As someone who has been into Japanese animation since 1997 and other aspects of Japanese culture longer before that with Americanized Super Sentai. I stumbled upon a little glorious movie playing on the Sci-Fi Channel’s Saturday Morning Anime block- “Tenchi in Love: the Movie,” due to my boredom of watching the same rerun of “Power Rangers” at the time. I fell in love with the detailed artwork of the characters, the intricate backgrounds, the music composed and the overall story. I had not seen anything like it in an American produced cartoon series or cartoon movie. I was around when Anime was basically non-existent on store shelves. Not a single manga issue could be found in a library or local book store. VHS titles were sold in very selective stores with 1 or 2 episodes per tape. And forget about wanting to change the language track. You either had to find the dubbed video tape or the subbed video tape. No easy button switching back then! And for television- no station openly aired Anime (outside of the Sci-fi channel). Some movies such as “Ninja Scroll” aired on pay-per-view movie channels late at night. No Toonami existed. 
Anime was obscure in America.

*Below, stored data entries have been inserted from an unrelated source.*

Relaxed structures: LiMg14Zr

One point defect at a time was put into LiMg14Zr: Mg vacancy (site 1 of 7); Mg vacancy (site 2 of 7). The perfect cell has 32 atoms. Its lattice was held, and the atoms relaxed.

LiMg14Zr (Amm2), relaxed in r2SCAN:
{"group": "Amm2", "cell": {"a": 10.12, "b": 6.417, "c": 11.014}, "sites": [["Li", "2b", 0.5, 0, 0.6623], ["Mg", "2a", 0, 0, 0.1655], ["Mg", "2a", 0, 0, 0.667], ["Mg", "4c", 0.2518, 0, 0.3307], ["Mg", "4c", 0.2628, 0, 0.8321], ["Mg", "4d", 0, 0.2481, 0.9159], ["Mg", "4e", 0.5, 0.2401, 0.4205], ["Mg", "8f", 0.2541, 0.2486, 0.0851], ["Zr", "2b", 0.5, 0, 0.1662]]}

A neutral Mg vacancy (site 1 of 7) in LiMg14Zr (Amm2), 32-atom cell, relaxed in r2SCAN:
{"group": "Pmm2", "cell": {"a": 6.417, "b": 10.12, "c": 11.014}, "sites": [["Li", "1b", 0, 0.5, 0.663], ["Li", "1d", 0.5, 0.5, 0.1611], ["Mg", "1a", 0, 0, 0.6657], ["Mg", "1c", 0.5, 0, 0.1672], ["Mg", "1c", 0.5, 0, 0.666], ["Mg", "2e", 0.2482, 0, 0.917], ["Mg", "2e", 0.2523, 0, 0.4144], ["Mg", "2f", 0.2396, 0.5, 0.4208], ["Mg", "2f", 0.2602, 0.5, 0.922], ["Mg", "2g", 0, 0.2482, 0.3283], ["Mg", "2g", 0, 0.2626, 0.8328], ["Mg", "2h", 0.5, 0.251, 0.8316], ["Mg", "2h", 0.5, 0.2625, 0.3312], ["Mg", "4i", 0.2457, 0.2513, 0.0857], ["Mg", "4i", 0.2515, 0.2536, 0.5848], ["Zr", "1b", 0, 0.5, 0.1667], ["Zr", "1d", 0.5, 0.5, 0.6669]]}

A neutral Mg vacancy (site 1 of 7) in LiMg14Zr (Amm2), 32-atom cell, relaxed in PBEsol:
{"group": "Pmm2", "cell": {"a": 6.414, "b": 10.069, "c": 10.974}, "sites": [["Li", "1b", 0, 0.5, 0.6634], ["Li", "1d", 0.5, 0.5, 0.1613], ["Mg", "1a", 0, 0, 0.6658], ["Mg", "1c", 0.5, 0, 0.167], ["Mg", "1c", 0.5, 0, 0.6659], ["Mg", "2e", 0.2475, 0, 0.9183], ["Mg", "2e", 0.251, 0, 0.4137], ["Mg", "2f", 0.24, 0.5, 0.4195], ["Mg", "2f", 0.2591, 0.5, 0.9211], ["Mg", "2g", 0, 0.2487, 0.3276], ["Mg", "2g", 0, 0.2614, 0.8331], ["Mg", "2h", 0.5, 0.2519, 0.8314], ["Mg", "2h", 0.5, 0.2616, 0.3314], ["Mg", "4i", 0.245, 0.252, 0.0866], ["Mg", "4i", 0.2511, 0.2549, 0.5853], ["Zr", "1b", 0, 0.5, 0.166], ["Zr", "1d", 0.5, 0.5, 0.666]]}

A neutral Mg vacancy (site 2 of 7) in LiMg14Zr (Amm2), 32-atom cell, relaxed in r2SCAN:
{"group": "Pmm2", "cell": {"a": 6.417, "b": 10.12, "c": 11.014}, "sites": [["Li", "1b", 0, 0.5, 0.6613], ["Li", "1d", 0.5, 0.5, 0.164], ["Mg", "1a", 0, 0, 0.1643], ["Mg", "1c", 0.5, 0, 0.1655], ["Mg", "1c", 0.5, 0, 0.6642], ["Mg", "2e", 0.245, 0, 0.9103], ["Mg", "2e", 0.248, 0, 0.4182], ["Mg", "2f", 0.241, 0.5, 0.4208], ["Mg", "2f", 0.2596, 0.5, 0.9219], ["Mg", "2g", 0, 0.2509, 0.3322], ["Mg", "2g", 0, 0.2635, 0.8327], ["Mg", "2h", 0.5, 0.2507, 0.8311], ["Mg", "2h", 0.5, 0.2617, 0.3334], ["Mg", "4i", 0.2484, 0.2534, 0.0845], ["Mg", "4i", 0.2493, 0.2517, 0.5854], ["Zr", "1b", 0, 0.5, 0.1671], ["Zr", "1d", 0.5, 0.5, 0.6663]]}

A neutral Mg vacancy (site 2 of 7) in LiMg14Zr (Amm2), 32-atom cell, relaxed in PBEsol:
{"group": "Pmm2", "cell": {"a": 6.414, "b": 10.069, "c": 10.974}, "sites": [["Li", "1b", 0, 0.5, 0.6618], ["Li", "1d", 0.5, 0.5, 0.1641], ["Mg", "1a", 0, 0, 0.1642], ["Mg", "1c", 0.5, 0, 0.1656], ["Mg", "1c", 0.5, 0, 0.6642], ["Mg", "2e", 0.2451, 0, 0.9099], ["Mg", "2e", 0.2465, 0, 0.4195], ["Mg", "2f", 0.2419, 0.5, 0.4197], ["Mg", "2f", 0.2584, 0.5, 0.9204], ["Mg", "2g", 0, 0.2518, 0.3317], ["Mg", "2g", 0, 0.2611, 0.8323], ["Mg", "2h", 0.5, 0.252, 0.8308], ["Mg", "2h", 0.5, 0.2602, 0.3341], ["Mg", "4i", 0.2486, 0.253, 0.5862], ["Mg", "4i", 0.2487, 0.2549, 0.085], ["Zr", "1b", 0, 0.5, 0.1664], ["Zr", "1d", 0.5, 0.5, 0.6652]]}
Relaxed crystal structures

CaSc2O4 (Cmce), relaxed in HSE06:
{"group": "Cmce", "cell": {"a": 6.124, "b": 11.864, "c": 5.567}, "sites": [["Sc", "8f", 0, 0.1758, 0.5831], ["Ca", "4a", 0, 0, 0], ["O", "8e", 0.25, 0.4041, 0.25], ["O", "8f", 0, 0.1746, 0.228]]}

CaLa2O4 (Cmce), relaxed in HSE06:
{"group": "Cmce", "cell": {"a": 6.085, "b": 12.509, "c": 6.107}, "sites": [["La", "8f", 0, 0.1492, 0.5134], ["Ca", "4a", 0, 0, 0], ["O", "8e", 0.25, 0.4435, 0.25], ["O", "8f", 0, 0.183, 0.1321]]}

MgSc2O4 (Cmce), relaxed in HSE06:
{"group": "Cmce", "cell": {"a": 5.518, "b": 11.063, "c": 5.281}, "sites": [["Sc", "8f", 0, 0.1543, 0.5326], ["Mg", "4a", 0, 0, 0], ["O", "8e", 0.25, 0.4372, 0.25], ["O", "8f", 0, 0.1801, 0.1536]]}

SrLa2O4 (Cmce), relaxed in HSE06:
{"group": "Cmce", "cell": {"a": 6.468, "b": 13.035, "c": 6.28}, "sites": [["La", "8f", 0, 0.1622, 0.5382], ["Sr", "4a", 0, 0, 0], ["O", "8e", 0.25, 0.4203, 0.25], ["O", "8f", 0, 0.1803, 0.1671]]}

CaY2O4 (Cmce), relaxed in HSE06:
{"group": "Cmce", "cell": {"a": 6.112, "b": 12.288, "c": 5.819}, "sites": [["Y", "8f", 0, 0.1618, 0.5438], ["Ca", "4a", 0, 0, 0], ["O", "8e", 0.25, 0.4222, 0.25], ["O", "8f", 0, 0.1786, 0.1715]]}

Hell, I remember going to my local video store and asking if they had anymore titles of “Dirty Pair Flash” (as I had found the first vhs volume there). The look the store clerk gave me was priceless. Thought I was probably talking about a porno or something! Shit, I was into Anime and was made fun of by my fellow students in Middle School and High School because it was different. Now it’s main-stream and all over the place. One can walk into big box stores and find manga titles in the book section, dvd/blu-rays openly on the sales floor, merch like shirts and toys. Now you have dedicated sections on streaming services like Netflix and Hulu and not to mention streaming services from Chrunchyroll, Funimation and HiDive that focus on nothing but Anime. But what does all this reminiscing have to do with my title?! Simple.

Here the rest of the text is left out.